So it wasn’t much longer before we left the Zagreb airport and drove into the city center of Zagreb.
The first thing we noticed was that the car we were driving was a Ford. It seemed a bit bigger than the cars we were used to in Greece. But once we got on the road, it turned out that the streets themselves seemed wider and more spaced out than in Greece.
Once we got into the city center, we tried to follow the GPS directions, but then it started to tell us to go in opposite directions of the one-way streets and even through pedestrian streets where vehicles are prohibited.
It was also bit strange to share the road with trolleys with tracks coinciding with the car traffic. It reminded me of the driving conditions in Melbourne, Australia, except Zagreb didn’t necessarily make the trolley tracks exclusively in the middle of the road usually not totally coinciding with the flow of traffic like it is here.
It turned out that we spent over an hour looking for the destination (on our GPS) while navigating the maze of one-way streets and pedestrian streets.
At 8:30pm, we finally parked at some signposted car park, which was a structured parking lot requiring the use of self-help tickets dispensers. We ended up walking at least 4 or so blocks to finally reach our rather hidden accommodation.
Once we were done with all the check-in formalities, the nice guy at the reception desk informed us that there was a closer car park that was property of the hotel. So he gave us the keys to the gate and wrote on our paper city map where we needed to go.
So once we were all checked in, we took the gate keys and proceeded to walk back to the car.

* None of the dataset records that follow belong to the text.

DFT results

InMe3 adsorbed on bare C54-TiSi2(001) (associative (non-dissociative) adsorption at 0.64 nm⁻²) was studied in r²SCAN+rVV10 (remark: the thin slab distorts; the surface is metastable, as it has a lower form; at best metastable, as a reacted form is lower in r2SCAN+rVV10), where its shortest adsorbate–surface In–Si distance equals 2.84 Å, its shortest adsorbate–surface C–Ti distance equals 2.29 Å, its shortest adsorbate–surface H–Ti distance equals 2.14 Å, its maximum adsorption-induced In–C bond length change equals 0.235 Å and its maximum adsorption-induced C–H bond length change equals 0.022 Å. Within r²SCAN+rVV10, InCl3 on clean Si(100)-p(2×2) with buckled dimers (associative (non-dissociative) adsorption at 0.85 nm⁻²) (remark: partly dissociated, with a bond stretched by over 18%; at best metastable, as a reacted form is lower in r2SCAN+rVV10) is found to have a shortest adsorbate–surface In–Si distance of 2.79 Å, a shortest adsorbate–surface Cl–Si distance of 2.14 Å and a maximum adsorption-induced In–Cl bond length change of 0.597 Å.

Computed values

compound, system, method, remark, EV − EF [eV], distance of the Fermi level below the bottom of the conduction band [eV]
carbon-doped InAs (F-43m) with a dopant concentration of 5.6×10²⁰ atoms/cm³ (3.12% of the arsenic replaced), "periodic array of neutral dopants, at the undoped r2SCAN+rVV10 lattice, no spin-orbit coupling", LAK on r2SCAN geometries, not checked against measurements, 0.166, 0.653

Computed values

SiGeO4 (P21) / PET-OMat-S (machine-learned potential) / atomic volume 16 Å^3/atom
B1 LiCl / PET-OMat-S+D3(BJ) (machine-learned potential) / atomic volume 16 Å^3/atom [experiment: volume = 17.00 Å³/atom (diffraction)]
Hf3TaC4 (P4/mmm) / DFT (r2SCAN) / atomic volume 12 Å^3/atom
GaAl5As5P (Pm) / DFT (PBE) / atomic volume 23 Å^3/atom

tetragonal ordered LiRhPtGe0.5Si0.5 (112) (P-4m2) / RPBE / adsorption energy of O by RPBE: -0.11 eV / adsorption energy of CO by RPBE: -1.58 eV / adsorption energy of O less that of CO by RPBE: 1.47 eV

Simulation summary

Compound, Symmetry, Case, Method, Result
La₂Si₂O₇ (lanthanum pyrosilicate), "C2/m, monoclinic", conduction-band electrons, HSE06 + spin-orbit coupling, Seebeck coefficient at 300 K (doping 1e+19 per cm³) -231 μV/K; Seebeck coefficient at 300 K (doping 1e+20 per cm³) -82 μV/K; Seebeck coefficient at 300 K (doping 1e+21 per cm³) -54 μV/K
UP₂S₇, "Fddd, orthorhombic", temp. 600 K, r2SCAN+rVV10, frequency below which heat is carried (50%) 24 cm-1; frequency below which heat is carried (90%) 56 cm-1
yavapaiite-type BaGe(PO₄)₂, -, -, r2SCAN, mean phonon frequency (Ba) 93 cm-1; mean phonon frequency (Ge) 288 cm-1; mean phonon frequency (P) 655 cm-1; mean phonon frequency (O) 529 cm-1
Sr2Hf7O16, R-3, at 600 K, r2SCAN, frequency below which heat is carried (50%) 61 cm-1; frequency below which heat is carried (90%) 154 cm-1
LaGeSbO6, P312, -, r2SCAN, strongest infrared line 500 cm-1; strongest infrared line's intensity 1997 km/mol; total infrared intensity 6984 km/mol; highest polar longitudinal frequency 721 cm-1
rock-salt scandium monophosphide, "Fm3̄m, cubic", -, r2SCAN, resistivity at 300 K 16 μΩ cm
ZnIn2Te3S, P1, at 300 K, r2SCAN+rVV10, lattice thermal conductivity within one 100 nm grain (a) 2.2 W/(m K); lattice thermal conductivity within one 100 nm grain (b) 2.4 W/(m K); lattice thermal conductivity within one 100 nm grain (c) 2.4 W/(m K)
Ba₂CaBi₂, "Cmc2₁, orthorhombic", temp. 600 K, r2SCAN+rVV10, median free path (heat carriers) 9.7 nm; median speed (heat carriers) 1.3 km/s; median lifetime (heat carriers) 7.2 ps
caesium bismuth bromide perovskite, -, conduction-band electrons, HSE06 + spin-orbit coupling, Seebeck coefficient at 300 K (doping 1e+18 per cm³) -453 μV/K; Seebeck coefficient at 300 K (doping 1e+19 per cm³) -260 μV/K; Seebeck coefficient at 300 K (doping 1e+20 per cm³) -106 μV/K; Seebeck coefficient at 300 K (doping 1e+21 per cm³) -21 μV/K
V₄SiSe₄S₄, "F4̄3m, cubic", -, r2SCAN, vibrational free energy (50 K) 42 meV/atom; vibrational free energy (100 K) 40 meV/atom; vibrational free energy (200 K) 26 meV/atom; vibrational free energy (298 K) 2 meV/atom; vibrational free energy (600 K) -111 meV/atom; vibrational free energy (1000 K) -319 meV/atom
Al₂SbP, "P4̄m2, tetragonal", -, HSE06 + spin-orbit coupling, undoped Seebeck coefficient (600 K) -192 μV/K; undoped Seebeck coefficient (900 K) -129 μV/K
CsMnI3, P63/mmc, -, r2SCAN+U+rVV10, energy above hull 0.0 meV/atom; density 4.76 g/cm³; formation energy with spin-orbit coupling -1.242 eV/atom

With r2SCAN+rVV10, we obtain for monoclinic Cu(HSeO3)2·2H2O [P21/c] an rms displacement of Cu along the a axis at 298 K of 0.114 Å, a root-mean-square displacement of copper atoms along b at 298 K of 0.124 Å, a root-mean-square displacement of copper along the c axis at 298 K of 0.092 Å, an rms displacement of H along the a axis at 298 K of 0.184 Å, a root-mean-square displacement of hydrogen atoms along b at 298 K of 0.182 Å and a root-mean-square displacement of hydrogen along the c axis at 298 K of 0.169 Å.

Experiment gives Mg2Al4Si5O18 (Cccm) a thermal conductivity of 3.22 W/(m K) (cordierite). Calculations on orthorhombic Mg2Al4Si5O18 [Cccm] (T = 300 K) with r2SCAN yield a κ_L of 6.9 W/(m·K), a lattice thermal conductivity without isotope scattering of 6.9 W/(m·K), a lattice thermal conductivity κ_L for 100 nm grains of 4.1 W/(m·K), a phononic thermal diffusivity of 3.6 mm²/s, a C_V of 1.94 MJ/(m³ K) and a C_v-weighted anharmonic phonon linewidth as % of frequency of 1.4.

With r2SCAN, we obtain for BaB2O4 [R-3c] a root-mean-square displacement of barium along the c axis at 298 K of 0.126 Å, a u_rms of Ba perpendicular to c at 298 K of 0.103 Å, a root-mean-square displacement of boron along the c axis at 298 K of 0.142 Å, a u_rms of B perpendicular to c at 298 K of 0.095 Å, a root-mean-square displacement of oxygen along the c axis at 298 K of 0.177 Å and a u_rms of O perpendicular to c at 298 K of 0.100 Å.

With r2SCAN, we obtain for triclinic CdAl2SeS3 [P1] (T = 300 K) a κ_L of 6.4 W/(m·K), a lattice thermal conductivity without isotope scattering of 6.5 W/(m·K), a lattice thermal conductivity κ_L for 100 nm grains of 2.8 W/(m·K), a phononic thermal diffusivity of 4.1 mm²/s, a C_V of 1.54 MJ/(m³ K) and a C_v-weighted anharmonic phonon linewidth as % of frequency of 1.3.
With r2SCAN+D3(BJ)-ATM, we obtain for rhombohedral cadmium metastannate (ε_[11-20] = +2%, uniaxial) an energy relative to the unstrained cell of 2.909 meV/atom and a uniaxial stress, positive in tension of 3.675 GPa.
Calculations on tetragonal ordered Ga0.2Al0.8N (space group I-4, No. 82) (+3% axial strain along [110] at fixed cross-section) with PBEsol+D3(BJ) yield an energy relative to the unstrained cell of 10.32 meV/atom and a uniaxial stress, positive in tension of 10.19 GPa.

| Formula | Space group | System | Functional | Remark | Volume [Å³/atom] | measured |
|---|---|---|---|---|---|---|
| Mn3Zn | R-3m | - | DFT (LDA) | doubtful | 10.7 | - |
| CdAl4As2P2S | Pm, no. 6 | +0.75% biaxial strain parallel to (001) | DFT-HSE06 | - | 22.5 | - |
| Sc3HfCo4 | Pmmm, no. 47 | -1.5% biaxial strain parallel to (001) | DFT-PBEsol | - | 14.5 | - |
| Cs2NaSbO4 | I-4, no. 82 | - | B1WC | - | 21.2 | - |
| GeSi8C | R3m, no. 160 | -3% axial strain in the [11-20] direction | GFN1-xTB (tight binding) | doubtful: this method may have relaxed the cell to another structure than the given one | 20.3 | - |
| Al2SeS | P21/m, no. 11 | - | rev-vdW-DF2 | - | 23.6 | - |
| IrPd3Ge2Si2 | P4mm, no. 99 | - | DFT-PBEsol | - | 14.5 | - |
| NbV2P | Cmcm, no. 63 | -3% biaxial strain parallel to (001) | DFT-r2SCAN | - | 13.5 | - |
| Sr4AuZn3 | Pmm2, no. 25 | - | r²SCAN+rVV10 | - | 30.2 | - |
| Sc3InAlN5 | R3m, no. 160 | pressure: 2 GPa | PET-MAD-S 1.6 (machine-learned potential) | - | 10.8 | - |
| CsBe4As3 | P4/mmm | -3% uniaxial strain along [001] | DFT-r2SCAN | - | 18.5 | - |
| manganese(III) iodide | P63/mcm, no. 193 | parallel (FM) spin order | DFT (LDA) | - | 30.2 | - |
| BaNa2HfSe4 | I-42m, no. 121 | - | PET-OMAD-S (machine-learned potential) | - | 29.4 | - |
| ZnSiSb2 | Pna21 | - | DFT-PBEsol | - | 27.1 | - |
| MgHg3S2Se2 | R3m, no. 160 | - | SevenNet-l3i5 (machine-learned potential) | - | 27.9 | - |
| PtInPb | P4/nmm, no. 129 | - | DFT-r2SCAN | - | 23.8 | - |
| Li4Zn3 | P6/mmm | - | DFT-r2SCAN | - | 15.7 | - |
| B2 IrAl | Pm-3m | - | PET-MAD-S 1.6 (machine-learned potential) | - | 13.5 | - |
| C2N2Te2 | P212121, no. 19 | pressure: 1 GPa | PET-OMAD-S+D3(BJ) (machine-learned potential) | - | 20.2 | - |
| Ba2ZrTaO6 | Fm-3m, no. 225 | - | DFT-PBEsol | - | 14.0 | - |
| Cs2SiCl5Br | I4mm | - | mBEEF | - | 32.6 | - |
| UIr3B2 | P6/mmm, no. 191 | - | OFR2 | - | 13.4 | volume 13.24 Å³/atom (diffraction) |
| TiMoTaO6 | P-31c, no. 163 | -1.5% axial strain in the [11-20] direction | DFT-r2SCAN | - | 11.2 | - |
| Sn3Ge5 | P-43m, no. 215 | - | PET-OMat-S (machine-learned potential) | - | 28.5 | - |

Q: What does DFT-PBEsol give for rhombohedral Ge7Si4C3 (R3m)?
A: The density of states within about 0.4 eV of the Fermi level is 0.127 states/eV per atom.

Task: estimate the DFT-PBEsol result for hexagonal Hf3CdC2 (P6_3/mmc) ((11-20) biaxial strain, ε = +1.6%).
Answer: density of states within about 0.4 eV of the Fermi level 0.393 states/eV per atom, energy relative to the unstrained cell 7.328 meV/atom and mean in-plane stress, positive in tension 4.713 GPa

Finally, once we recovered the car, we drove back into town and followed the directions as the receptionist clearly stated. Eventually, we made it to the obscure gate (with graffiti all over it) next to some school.
We had no trouble opening up the left door with the key. However, swinging open the second door didn’t prove as obvious or as easy until some passerby saw that we were struggling and took a little time to try to help us out. Eventually, he figured out the slide mechanism that locked the gate on the right side. And once that was done, we parked in one of the limited spots within the enclosed walls of the car park.
Finally, we felt that this bit of mis-adventure was over and now we could finally enjoy the town. It always seems like adventure finds us, and in this particular instance, it resulted in a couple hours of figuring out the one-way streets of Zagreb plus figuring out the unexpected puzzles like that gate.
But this is what independent travel is all about. Sure it’s full of the unpredictable, but it’s also the most rewarding. For in most places around the world, you get tested in that you have to adapt to the way things work wherever you go (not the other way around). And all these things make you grow and ultimately more flexible, which can be applied back at home (it was always a pet peeve of mine that folks back at home expect conditions similar to home when they travel and refuse to adapt to the circumstances).
After 9:15pm, we went from parking the car to walking in town. Eventually, we’d find this place called Vinodol, which was something our receptionist recommended.
By 9:35pm, we ate at Vinodol. It was Sunday night and we were told most restaurants don’t even open on Sunday. So while we were a bit tired and hungry, we mind as well just go for this place, even if the decor looked rather on the high end.
After the dinner, we explored the city center for a bit. First, we noticed a large square area with another statue of a guy on horseback (very Alexander the Great like). Then, we walked further north for another block seeing the tall and impressive church of St Stephen’s (LP says it’s now called the Cathedral of the Assumption of the Blessed Virgin Mary).
It was a little tricky taking photos in the dark without a tripod (I didn’t bring it on this trip so we could pack light), but I guess that was a tradeoff that had to be made since we knew traveling light would benefit us later on in this trip.
So it wasn’t until 11:05pm when we concluded our late night walking tour and made it back to the Pansion Jagerhorn. Now it was time to finally get cleaned up and ready to go to bed.